So we observe that these weird sisters were no posters of vulgar ill, horsed on nursery broomsticks, to deliver murrain in the fold and rheumatism at the hearth, in gratification of a vicious whim. But they became vulgarized into this whenever Macbeth was absent from the scene. Then they shrank from Fates to hags, such as Banquo's undistempered eyes saw them, withered, hairy-faced, laying chappy fingers upon skinny lips,—old women dreaded by the common people for reputed powers of bewitching. All such Celtic superstitions breed nobly in Macbeth's fancy: he knows all about the village gossip. The eldritch women are the nearest hint of supernature which he had; but his kingly anticipations tolerate no common pranks from them. When Macbeth is absent, Shakspeare shows what stale witcheries they traffic in. The critics blame the incongruity, or attribute it to some interpolating pen. But Shakspeare rightly intended to place in contrast with Macbeth's fantasy the popular material of his age in which it worked. So we hear the witches relating their trumpery exploits. This one has been killing poor people's swine. Another threatens to water-log a shipmaster because his wife refused to give her chestnuts. They put their spiteful heads together, and gloat over a drowned pilot's thumb. When Macbeth enters, this ghastly twaddle is hushed by a domineering thought which meets in these crones his "all-hail hereafter."

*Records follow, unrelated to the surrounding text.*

Task: estimate the ML-r²SCAN result for crystalline calcium monocarbide on amorphous hafnium oxide (remark: a learned potential made the glass).
Answer: unrelaxed W<sub>ad</sub> 2.84 J/m²

Task: estimate the ML-r²SCAN result for largely disordered AgPb on amorphous hafnium oxide (remark: a learned potential made the glass).
Answer: unrelaxed W<sub>ad</sub> 0.34 J/m²

Q: What does ML-r²SCAN give for Pt3Ta on amorphous HfSiO4 (remark: a learned potential made the glass)?
A: The unrelaxed W<sub>ad</sub> is 1.09 J/m².

Task: estimate the ML-r²SCAN result for Ti<sub>3</sub>W on amorphous hafnium oxide, interfacial oxygen 4.5 nm⁻² (remark: a learned potential made the glass).
Answer: unrelaxed W<sub>ad</sub> 3.72 J/m²

Q: What does ML-r²SCAN give for BaCr on amorphous SiO2 (remark: a learned potential made the glass)?
A: The unrelaxed W<sub>ad</sub> is 2.50 J/m².

Q: What does ML-r²SCAN give for crystalline HfTaC<sub>2</sub> on amorphous alumina, interfacial oxygen 7 nm⁻² (remark: a learned potential made the glass)?
A: The unrelaxed W<sub>ad</sub> is 1.76 J/m².

Q: What does ML-r²SCAN give for IrPt on amorphous alumina (remark: a learned potential made the glass)?
A: The unrelaxed W<sub>ad</sub> is 1.24 J/m².

Q: What does ML-r²SCAN give for largely disordered CdSc on amorphous ZrO2 (remark: a learned potential made the glass)?
A: The unrelaxed W<sub>ad</sub> is 4.06 J/m².

Task: estimate the ML-r²SCAN result for Ti3Ca on amorphous ZrO2 with 2 O/nm² between them (remark: a learned potential made the glass).
Answer: unrelaxed W<sub>ad</sub> 4.07 J/m²

Q: What does ML-r²SCAN give for crystalline Ti<sub>3</sub>Ba on amorphous zirconia, interfacial oxygen 4.5 nm⁻² (remark: a learned potential made the glass)?
A: The unrelaxed W<sub>ad</sub> is 3.50 J/m².

Task: estimate the ML-r²SCAN result for largely disordered Ca<sub>3</sub>Pt on amorphous zirconia (remark: a learned potential made the glass).
Answer: unrelaxed W<sub>ad</sub> 3.54 J/m²

Q: What does ML-r²SCAN give for largely disordered Au<sub>3</sub>Zn on amorphous hafnium oxide (remark: a learned potential made the glass)?
A: The unrelaxed W<sub>ad</sub> is 0.94 J/m².

Task: estimate the ML-r²SCAN result for crystalline Ti3Nb on amorphous HfO2 with 4.5 O/nm² between them (remark: a learned potential made the glass).
Answer: unrelaxed W<sub>ad</sub> 3.82 J/m²

Q: What does ML-r²SCAN give for lanthanum monosilicide on amorphous silica (remark: a learned potential made the glass)?
A: The unrelaxed W<sub>ad</sub> is 2.03 J/m².

Task: estimate the ML-r²SCAN result for SrTi on amorphous zirconia, interfacial oxygen 4.5 nm⁻² (remark: a learned potential made the glass).
Answer: unrelaxed W<sub>ad</sub> 3.59 J/m²

Q: What does ML-r²SCAN give for crystalline VZr on amorphous alumina (remark: a learned potential made the glass)?
A: The unrelaxed W<sub>ad</sub> is 3.88 J/m².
A fitted model's guesses for materials that may not exist (not calculations)

According to ML-r2SCAN, from the Fermi surface, Ni18Ge2Sb3As in R3 has a direction-averaged plasma frequency of 2.58 eV. At the ML-r2SCAN meta-GGA level, Cr1 Ir6 W5 in R-3m shows an ω_p of 4.33 eV. At the ML-r2SCAN meta-GGA level, Ag2 Sc4 Zn1 in R-3m shows an ω_p of 2.55 eV. At the ML-r2SCAN meta-GGA level, Ag1 Al1 Ca5 Pt4 Sr5 in I4/mcm shows an ω_p of 2.14 eV. At the ML-r2SCAN meta-GGA level, Hf1 O1 Sc2 in Cmmm shows an ω_p of 3.22 eV. According to ML-r2SCAN meta-GGA, Ca4 La1 O12 Sn3 in Pbam has an ω_p of 0.82 eV. At the ML-r2SCAN meta-GGA level, Au8 Bi2 Pd1 in Imma shows an ω_p of 4.44 eV. At the ML-r2SCAN meta-GGA level, B1 Ga2 Ir6 in P-6m2 shows an ω_p of 3.75 eV. At the ML-r2SCAN meta-GGA level, Ca1 In6 Pt1 Sr1 in P-3m1 shows an ω_p of 4.52 eV. According to ML-r2SCAN+rVV10, La2 Mg1 S3 Sb3 Sc1 in Cm has an ω_p of 3.40 eV. At the ML-r2SCAN meta-GGA level, Ir1 Ru1 Y2 in Fm-3m shows an ω_p of 6.54 eV. At the ML-r2SCAN meta-GGA level, B1 In1 Ti2 in P63/mmc shows an ω_p of 3.80 eV. According to ML-r2SCAN, from the Fermi surface, Hf1 N2 Ta1 in Pbcm has a direction-averaged plasma frequency of 3.89 eV. According to ML-r2SCAN meta-GGA, MgMoTi6 in P4/mmm has an ω_p of 2.51 eV. According to ML-r2SCAN meta-GGA, N2 Pt1 Y8 in C2/m has an ω_p of 1.82 eV. According to ML-r2SCAN meta-GGA, Al2 Pt1 Zr1 in Pnma has an ω_p of 1.70 eV.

Formula & Method & Valence band discontinuity ΔE$_v$ (positive if higher in the film) [eV] \\
\hline
hexagonal GaN (10$\bar{1}$0) deposited on PtS (110) & ML-r2SCAN+rVV10 with HSE06 band edges & -0.98 \\
LaOF (100) deposited on GaAs (111)B & ML-r2SCAN+rVV10 with HSE06 band edges & -3.12 \\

Estimates from a network trained on simulations for materials that may not exist (not first-principles results)

Compound	Symmetry	Case	Functional	Remark	Result
Zr3Sb	I-4	Sb and Zr on each other's sites, charge: 0	ML-r2SCAN meta-GGA	-	energy to exchange two nearby atoms 2.40 eV
SiS₂	P2₁/c	point defect Al_Si	ML-DD-RSH-CAM	further charges may be stable	transition level above valence band (+1/0) 0.64 eV
Gd8Nb7VO32	C2	interstitial Gd	ML-r2SCAN with HSE06 band edges	further charges may be stable	transition level above valence band (0/-1) 4.26 eV
Ba₃SrPt₂O₉	P-3m1	-	ML-r2SCAN meta-GGA	-	plasma frequency 1.22 eV
AgScPtO2S2	P4122	(210) surface	ML-r2SCAN meta-GGA	-	surface energy 0.99 J/m2
Na₂F₃	P-43n	-	ML-r2SCAN meta-GGA	-	hole mass 11.9 m_e
Mn₄BeN₄	R3	-	ML-r2SCAN meta-GGA	-	electronic permittivity by r2SCAN 16.8
CsLaPH	P4/nmm	-	ML-r2SCAN meta-GGA	-	hole mass 0.99 m_e
LiLa₃IrO₇	P6₃	-	ML-r2SCAN meta-GGA	-	energy of formation -2.82 eV/atom
a-(Bi₀.₃₉Ga₀.₃₆Al₀.₂₅)₂O₃	-	-	ML-r2SCAN+rVV10	a learned potential made the glass	formation energy -2.02 eV/atom
TiNiPtIn	F-43m	-	ML-r2SCAN meta-GGA	-	plasma frequency 3.78 eV
ZnAl2Se2S2	C2	-	ML-HSE06 hybrid DFT	-	electronic permittivity 5.10
K₂GdUSe₄	P2/m	-	ML-r2SCAN+rVV10	-	hole mass 1.89 m_e
FeTiSnO₆(100) slab	P2	-	ML-r2SCAN+U	-	ionization energy 7.43 eV
PdS₂ monolayer contacted by Os(0001)	-	-	ML-r2SCAN+rVV10	-	unrelaxed work of separation 2.79 J/m²
BGeSe3	P-31m	-	ML-r2SCAN+rVV10	-	bulk modulus 31.5 GPa
Bi₂ZnZrO₆	Pba2	-	ML-DD-r2SCANH with spin-orbit coupling	-	predicted band gap 3.85 eV
As26H32O2	P-1	-	ML-r2SCAN+rVV10	-	mean electron mass 1.67 m_e
a-Si-Ti-Na-O (cation ratio Si:Ti:Na = 65:21:14)	-	-	ML-r2SCAN meta-GGA	a learned potential made the glass	static dielectric constant 6.35
Y₃Si₅ in contact with AlP(110)	-	-	ML-r2SCAN meta-GGA	-	interface energy 0.24 J/m²
amorphous tantalum-nickel alloy (84 at.% Ta and 16 at.% Ni)	-	-	ML-r2SCAN meta-GGA	a learned potential made the glass; the modulus is about 15% above a fully relaxed glass's	Young's modulus 139 GPa
YPb on amorphous HfO2	-	-	ML-r2SCAN meta-GGA	a learned potential made the glass	unrelaxed work of separation 2.49 J/m²
MgCa(CO₃)₂(010) slab	Pmc2₁	-	ML-r2SCAN meta-GGA	-	ionization energy 6.50 eV
h-BN monolayer contacted by Ag(110)	-	-	ML-r2SCAN+rVV10	-	unrelaxed work of separation 0.39 J/m²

In the scene which follows the banquet, Shakspeare brings the witches and their mistress Hecate together. The stage direction, "Enter Hecate to the other three witches," simply includes her as one witch more. She has a Greek name that was representative of the Moon in her baleful and haunting phase. But on this Northern heath she displays a genuine Celtic temper, and scolds the witches for having unbidden dealings with Macbeth; while she, "the close contriver of all harms," was never called to bear her part. Of course not, as Macbeth's imagination had no personal rapport with her; and all that Shakspeare wants of her is to keep the popular witch-element upon the stage, and set it to creating "artificial sprites" in collusion with the greater incantation in Macbeth's heart. The witches provide him nothing but the cave and the cauldron. The scene never rises into dignity until he arrives. Three old women, hovering around a kettle, throw in a number of nauseous curiosities which they have got by foraging in disreputable quarters: they stir the slab gruel to verses which are as realistic as a wooden spoon; yet neither Middleton nor any other of Shakspeare's contemporaries, save Marlowe perhaps, could have written them. But mark how the tone alters when Macbeth comes to conjure with them. What is it they do? "A deed without a name." Then there is only one more culinary interruption; but we shudder and cannot sneer, for it uses an ingredient furnished by a man who has committed crimes against nature: the spell catches the drippings of a murderer's gibbet. Macbeth's secret divinings of the future fill the scene: the visions incorporate his own anxiety. Out of his perturbed soul rise the armed head, the bloody child. He reassures himself with the phantom of a child crowned, with a tree in his hand, and misinterprets it into a "sweet bodement" of safety, so long as trees do not take to travelling. But the recollection of Banquo is the great disturber: that spirit sits at every feast of solace which the King partakes. His heart "throbs to know one thing:" Will Banquo's issue ever reign? The King's flaming soul throws shadows on the screen of his dread,—a show of kings, Banquo first and last, eight of them between Banquo blood-bolter'd and Banquo crowned. But the Banquo that smiles is bathed in blood. Blood let it be, then.